I've got a css stylesheet on which I want to perform some analysis and it seemed like a good idea to use regex inside Notepad++. Now I find I can't write the regex and maybe it wasn't a good idea but, bad idea or not, I want to know how to do it.
I have an automatically-generated set of styles, labelled (mostly) block_1 to block_149. What I want to do first to extract just the information about what margin settings each style specifies, since this appears to be one of the major differences. Some are plausible, especially the early ones for headings etc, but later ones appear to reflect the complex calculations of the original Word document. You can see both in the samples below:
[Note: I've added 2 spaces at the end of every line in order to get them to display properly here - those spaces do not exist in the original code. However, the original code (imported from Sigil) does have additional spacing at the start of every line - I'm not sure whether this will come out as spaces or as a tab character - I have been trying to use the whitespace indicator to cover all the options.]
.block_8 {
background-color: #FFF;
display: block;
font-family: "Calibri", sans-serif;
font-size: 1.125em;
font-weight: bold;
line-height: 1.2;
page-break-after: avoid;
text-align: center;
padding: 0;
margin: 0 2.25pt 0 0
}
.block_9 {
border-bottom: 0;
border-top: 0;
display: block;
line-height: 1.2;
text-indent: 1.5em;
padding: 0;
margin: 0.3em 0
}
.block_10 {
background-color: #FFF;
border-bottom: 0;
border-top: 0;
display: block;
font-family: serif;
font-size: 0.75em;
line-height: 12.2pt;
text-indent: 1.5em;
padding: 0;
margin: 0.3em 0
}
...
.block_113 {
background-color: #FFF;
border-bottom: 0;
border-top: 0;
display: block;
letter-spacing: -0.1pt;
line-height: 1.2;
text-indent: 1.5em;
padding: 0;
margin: 0.3em 0 0.3em 16.1pt
}
.block_114 {
background-color: #FFF;
border-bottom: 0;
border-top: 0;
display: block;
font-family: serif;
font-size: 0.75em;
text-indent: 1.5em;
padding: 0;
margin: 0.3em 0.5pt 0.3em 0.7pt
}
There are other differences and even the later ones, just for body text, have different numbers of entries.

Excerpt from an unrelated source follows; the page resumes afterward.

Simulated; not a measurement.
{"material": "Pnma TiSi(001) on R-3m PdCoO₂(0001)", "family": "joints between two conductors", "design": {"substrate": "PdCoO2", "film": "TiSi", "fit": 1}, "method": "One abrupt interface between two stoichiometric slabs in vacuum, at 0 K, with the film strained to the substrate. Indices are on the axes of each space group's standard setting. Each crystal was relaxed beforehand in r²SCAN+rVV10 in VASP. The learned potential PET-MAD ranked its faces and endings, and with D3 chose the arrangement, and but for magnetic metals and some other magnets set the film's thinning and inner displacements and each slab's far face, which DFT holds as they are. r²SCAN+rVV10 in our DFT code (PAW, 480 eV, dipole correction) relaxed up to 6 Å on each side of the interface, and the same atoms of each slab alone, for up to three pairs of endings. The values are those of the pair with the highest work of separation less the cost of its two cuts, which is the potential's less what the bare slabs gain in DFT.", "check_against_measurements": {"summary": "The works were compared with published values for 30 pairs. The 6 pairs of solid elements, whose values rest on estimated surface energies, were 0.27 J/m² off (root mean square), but the 24 of a metal on a carbide, nitride or boride, mostly measured as liquid drops and then raised by 28% (the median by which the solid metals' calculated surface energies exceed their liquids' measured surface tensions), were 1.3 J/m² too high on average, and their differences hardly beat predicting none (1.15 against 1.26 J/m²). The work functions of 41 faces, nearly all of elements, were 0.31 eV off, and 0.11 eV too low on average. Works between other compounds, and the distance, are unchecked. About a fifth of the library was added after this comparison: most of its magnets, ordered alloys and semimetals, every crystal of over 24 atoms, and those with Pr, Nd or a noble gas.", "properties": {"work of separation": {"bar": "missed, with an error in a change of 1.18 J/m², against a bar of 0.45 and 1.44 for predicting no change", "least_change_taken_as_resolved": "1.45 J/m²"}, "contact potential": {"bar": "missed, with an error in a change of 0.41 eV, against a bar of 0.30 and 0.82 for predicting no change", "least_change_taken_as_resolved": "0.45 eV"}}}, "warnings": ["Nothing tests how far the two crystals would react in time, or whether this interface could be grown. Other faces, endings or oxygen contents can give very different values."], "caution": "Some of these results are doubtful; see the notes after them.", "substrate": {"formula": "PdCoO2", "space_group": "R-3m", "lattice_lengths_A": [2.817, 2.817, 17.74], "face": "(0001)", "cells_in_the_ending": 1, "outer_planes_before_relaxing": "Pd, O at 2.0 Å, Co at 3.0 Å", "on_the_relaxed_bare_face": "each element's outermost atom lies at a depth of 0.0 Å for Pd, 2.0 Å for O and 3.0 Å for Co", "bare_work_function_eV": 4.52}, "film": {"formula": "TiSi", "space_group": "Pnma", "lattice_lengths_A": [6.5, 3.627, 4.988], "face": "(001)", "cells_in_the_ending": 1, "outer_planes_before_relaxing": "TiSi, TiSi at 1.2 Å, TiSi at 2.5 Å", "on_the_relaxed_bare_face": "each element's outermost atom lies at a depth of 0.0 Å for Si and 0.1 Å for Ti", "note": "The lattice lengths are the unstrained crystal's, and the bare levels the strained film's.", "bare_work_function_eV": 3.98}, "fit": "2 cells of TiSi(001) on 7 of PdCoO₂(0001), with [010] along [41-50], in 48.1 Å² and 96 atoms; the film is strained by +2.8% and −0.7% in the plane and −0.4% along its normal", "values": {"work_of_separation_J_per_m2": 4.91, "shortest_distance_across_A": 2.27, "contact_potential_eV": -0.54}, "standard_errors": {}, "definitions": {"work_of_separation_J_per_m2": "The energy to part the interface into two relaxed slabs, with the film still strained.", "shortest_distance_across_A": "The shortest distance between an atom of the substrate and one of the film.", "contact_potential_eV": "The film's work function less the substrate's, on the bare faces that join."}, "search": ["the learned potential PET-MAD, with D3's dispersion, relaxed 32 placings of 2 pairs of endings, and has a work of separation of 4.89 J/m² for this one", "PdCoO₂ ends, before relaxing and in one cell of its face, in Pd, O at 2.0 Å, Co at 3.0 Å", "TiSi ends, before relaxing and in one cell of its face, in TiSi, TiSi at 1.2 Å, TiSi at 2.5 Å"], "other_endings": ["in the same DFT with PdCoO₂ ending in O, Co at 1.0 Å, O at 1.9 Å, which ranks 1.37 J/m² behind: contact potential −3.91 eV and work of separation 3.52 J/m², with a bare work function of 7.89 eV for PdCoO₂ and Si–O nearest across (its joined cell's furthest atom, of Si, moved 0.71 Å)"], "bonding": "shortest distance across 2.27 Å (Si–Pd, the film's atom first); contacts within 1.17 times their covalent radii and 0.7 Å of both atoms' shortest: Si–Pd 20.8 per nm² at 2.27–2.54 Å, Ti–Pd 18.7 per nm² at 2.38–3.01 Å", "structure": {"cell_A": [[-1.409, 7.319, 0.0], [-5.634, -4.879, 0.0], [0.0, 0.0, 35.84]], "symbols": "O Co O Pd O Co O Pd O Co O Pd O Co O Pd O Co O Pd O Co O Pd O Co O Pd O Co O Pd O Co O Pd O Co O Pd O Co O Pd O Co O Pd O Co O Pd O Co O Pd Ti Si Si Ti Ti Si Si Ti Ti Si Si Ti Ti Si Si Ti Ti Si Si Ti Ti Si Si Ti Ti Si Si Ti Ti Si Si Ti Ti Si Si Ti Ti Si Si Ti", "substrate_atoms": 56, "positions_from_the_learned_potential_A": [[-2.82, -1.62, 6.64], [-4.23, -0.81, 7.5], [-5.63, 0.01, 8.49], [-5.63, 0.0, 10.45], [-5.64, 0.01, 12.44], [-2.81, -1.63, 13.38], [-4.22, -0.82, 14.28], [-4.2, -0.83, 16.31], [-4.22, 0.82, 6.64], [-5.63, 1.63, 7.5], [-5.63, -4.87, 8.49], [-5.63, -4.88, 10.45], [-7.04, 2.43, 12.46], [-4.23, 0.82, 13.38], [-5.64, 1.62, 14.39], [-5.66, 1.6, 16.59], [-1.41, 0.82, 6.64], [-2.82, 1.63, 7.5], [-4.22, 2.45, 8.49], [-4.22, 2.44, 10.45], [-4.23, 2.45, 12.44], [-1.41, 0.81, 13.4], [-2.83, 1.63, 14.32], [-2.73, 1.54, 16.4], [-2.82, 3.26, 6.64], [-4.23, 4.07, 7.5], [-4.22, -2.43, 8.49], [-4.22, -2.44, 10.45], [-4.22, -2.45, 12.43], [-2.8, 3.26, 13.39], [-4.21, 4.07, 14.33], [-4.29, 3.99, 16.4], [-5.63, 3.26, 6.64], [-5.63, -3.25, 7.5], [-1.41, 2.45, 8.49], [-1.41, 2.44, 10.45], [-1.41, 2.43, 12.44], [-5.64, 3.25, 13.41], [-5.65, -3.24, 14.35], [-5.73, -3.06, 16.47], [-5.63, -1.62, 6.64], [-1.41, 4.07, 7.5], [-2.82, 4.89, 8.49], [-2.81, 4.88, 10.45], [-2.8, 4.88, 12.44], [-5.65, -1.62, 13.39], [-1.41, 4.06, 14.36], [-1.61, 4.13, 17.34], [-1.41, 5.7, 6.64], [-1.41, -0.81, 7.5], [-2.82, 0.01, 8.49], [-2.81, 0.0, 10.45], [-2.81, 0.0, 12.44], [-1.41, 5.68, 13.43], [-1.4, -0.82, 14.38], [-1.38, -0.75, 16.55], [-0.55, 2.66, 29.11], [-1.83, 0.51, 29.2], [-5.63, 3.58, 28.28], [-2.79, -1.57, 28.08], [-0.91, 0.69, 26.77], [-5.13, -2.02, 26.74], [-1.98, -1.41, 25.67], [-4.8, 3.74, 25.63], [-6.0, -2.18, 24.33], [-1.78, 0.52, 24.27], [-5.65, 3.57, 23.21], [-2.83, -1.58, 23.16], [-0.9, 0.69, 21.85], [-5.14, -2.01, 21.81], [-1.97, -1.35, 20.75], [-4.83, 3.74, 20.68], [-6.01, -2.21, 19.43], [-1.71, 0.61, 18.61], [-4.47, -3.79, 18.2], [-2.91, -1.73, 18.34], [-1.25, 6.32, 29.11], [-2.54, 4.17, 29.2], [-4.93, -0.08, 28.28], [-3.5, 2.09, 28.08], [-1.62, 4.35, 26.77], [-5.84, 1.64, 26.74], [-2.68, 2.24, 25.67], [-4.09, 0.08, 25.63], [-6.7, 1.47, 24.33], [-2.48, 4.18, 24.27], [-4.94, -0.09, 23.21], [-3.54, 2.08, 23.16], [-1.63, 4.34, 21.89], [-5.85, 1.63, 21.78], [-2.65, 2.19, 20.76], [-4.12, 0.07, 20.63], [-6.75, 1.46, 19.35], [-2.49, 4.18, 19.5], [-5.03, -0.08, 18.26], [-3.74, 2.26, 18.41]], "relaxed_positions_A": [[-2.82, -1.62, 6.64], [-4.23, -0.81, 7.5], [-5.63, 0.01, 8.49], [-5.63, 0.0, 10.45], [-5.64, 0.0, 12.44], [-2.81, -1.63, 13.39], [-4.23, -0.82, 14.31], [-4.22, -0.82, 16.37], [-4.22, 0.82, 6.64], [-5.63, 1.63, 7.5], [-5.63, -4.87, 8.49], [-5.63, -4.88, 10.45], [-7.04, 2.44, 12.46], [-4.23, 0.82, 13.39], [-5.63, 1.62, 14.42], [-5.66, 1.6, 16.65], [-1.41, 0.82, 6.64], [-2.82, 1.63, 7.5], [-4.22, 2.45, 8.49], [-4.22, 2.44, 10.45], [-4.24, 2.44, 12.44], [-1.41, 0.81, 13.4], [-2.83, 1.64, 14.32], [-2.77, 1.55, 16.39], [-2.82, 3.26, 6.64], [-4.23, 4.07, 7.5], [-4.22, -2.43, 8.49], [-4.22, -2.44, 10.45], [-4.22, -2.45, 12.44], [-2.8, 3.26, 13.39], [-4.21, 4.07, 14.35], [-4.29, 4.0, 16.44], [-5.63, 3.26, 6.64], [-5.63, -3.25, 7.5], [-1.41, 2.45, 8.49], [-1.41, 2.44, 10.45], [-1.41, 2.43, 12.44], [-5.64, 3.25, 13.42], [-5.65, -3.24, 14.37], [-5.72, -3.07, 16.5], [-5.63, -1.62, 6.64], [-1.41, 4.07, 7.5], [-2.82, 4.89, 8.49], [-2.81, 4.88, 10.45], [-2.8, 4.89, 12.44], [-5.65, -1.63, 13.39], [-1.41, 4.05, 14.37], [-1.59, 4.14, 17.45], [-1.41, 5.7, 6.64], [-1.41, -0.81, 7.5], [-2.82, 0.01, 8.49], [-2.81, 0.0, 10.45], [-2.82, 0.0, 12.44], [-1.4, 5.67, 13.43], [-1.41, -0.83, 14.37], [-1.39, -0.8, 16.49], [-0.57, 2.66, 29.25], [-1.85, 0.51, 29.34], [-5.65, 3.57, 28.42], [-2.81, -1.57, 28.22], [-0.93, 0.68, 26.91], [-5.15, -2.02, 26.88], [-2.0, -1.42, 25.81], [-4.82, 3.73, 25.77], [-6.02, -2.19, 24.47], [-1.8, 0.52, 24.4], [-5.67, 3.57, 23.35], [-2.84, -1.59, 23.28], [-0.94, 0.68, 21.98], [-5.16, -2.03, 21.92], [-1.99, -1.35, 20.84], [-4.84, 3.72, 20.78], [-5.98, -2.22, 19.54], [-1.44, 0.74, 18.25], [-4.42, -3.77, 18.28], [-2.88, -1.67, 18.41], [-1.27, 6.31, 29.25], [-2.56, 4.17, 29.34], [-4.95, -0.09, 28.42], [-3.52, 2.09, 28.22], [-1.63, 4.34, 26.91], [-5.86, 1.64, 26.88], [-2.7, 2.24, 25.81], [-4.11, 0.07, 25.77], [-6.72, 1.47, 24.47], [-2.5, 4.18, 24.4], [-4.96, -0.09, 23.35], [-3.55, 2.09, 23.29], [-1.66, 4.34, 22.02], [-5.88, 1.62, 21.89], [-2.65, 2.19, 20.86], [-4.15, 0.06, 20.76], [-6.75, 1.48, 19.45], [-2.49, 4.18, 19.6], [-4.99, -0.07, 18.37], [-3.68, 2.23, 18.48]], "largest_force_eV_per_A": 0.031}, "notes_on_the_results": {"warnings": ["The joined cell has rearranged, moving an atom of Si in TiSi by 1.3 Å, and another search could end elsewhere.", "The crystals have begun to react or mix, and the values include that. These atoms have lost at least half of their shortest bonds to their own crystal, and are bonded to the other: 1 Pd of PdCoO₂ (from O to Si)."]}, "run_times": ["structure search with the learned potential PET-MAD and D3 (96 atoms): 176 s on 16 vCPUs (AMD EPYC).", "r²SCAN+rVV10 relaxation of a slab in our DFT code, 5 runs (40 to 96 atoms): 104 to 735 s each on 16 vCPUs (AMD EPYC, Intel Xeon).", "r²SCAN+rVV10 single point of a slab in our DFT code, 5 runs (40 to 96 atoms): 37 to 522 s each on 16 vCPUs (AMD EPYC, Intel Xeon)."]}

What I would like to do is to have a regex which I could use in the first instance to reduce each of these entries just to: Block_(number) margin: (settings)
I had thought of extracting the different margin settings (T,R,B,L), but since the source can include 1,2,3 or 4 settings, sorting out those rules by regex is beyond my ambition. I have been using regex101.com to try extending from very simple recognition using just the margin settings, but managing to include all the (variable number of) extra lines between the block number and the margin settings has stumped me. Ideally I would like to be able to use a similar regex technique to extract other settings later on. I would also like to be able to cope with variable numbers of spaces and/or tabs in the layout.
Can anyone tell me how to do this? It's got to the stage where I can almost certainly do basic cut and paste more quickly, but now I want to know how to do the regex against the time when I may need it for another project.
EtA: I now have code which will do what I asked and now want more! The settings I wanted just happened to be the last ones in the block - suppose I wanted to select the line-height settings and isolate them by a similar process - as an alternative to the margin settings?
(\..*)\{(.*)(margin:.*)\}
for the find, and\1\3
for the replace expression. since your attributes are line delimited, you have to check the box for. matches newline
.*
", this means it will match EVERYTHING up to the end of the document. Therefore, the first match, will be everything up to the last block, AND it will be the LAST and ONLY match. The reason you find all blocks, in reverse order, is presumably because you have selected the "Wrap around" option. There is a more efficient way to do this search, which (I hate to hijack, but) I'll provide as an answer.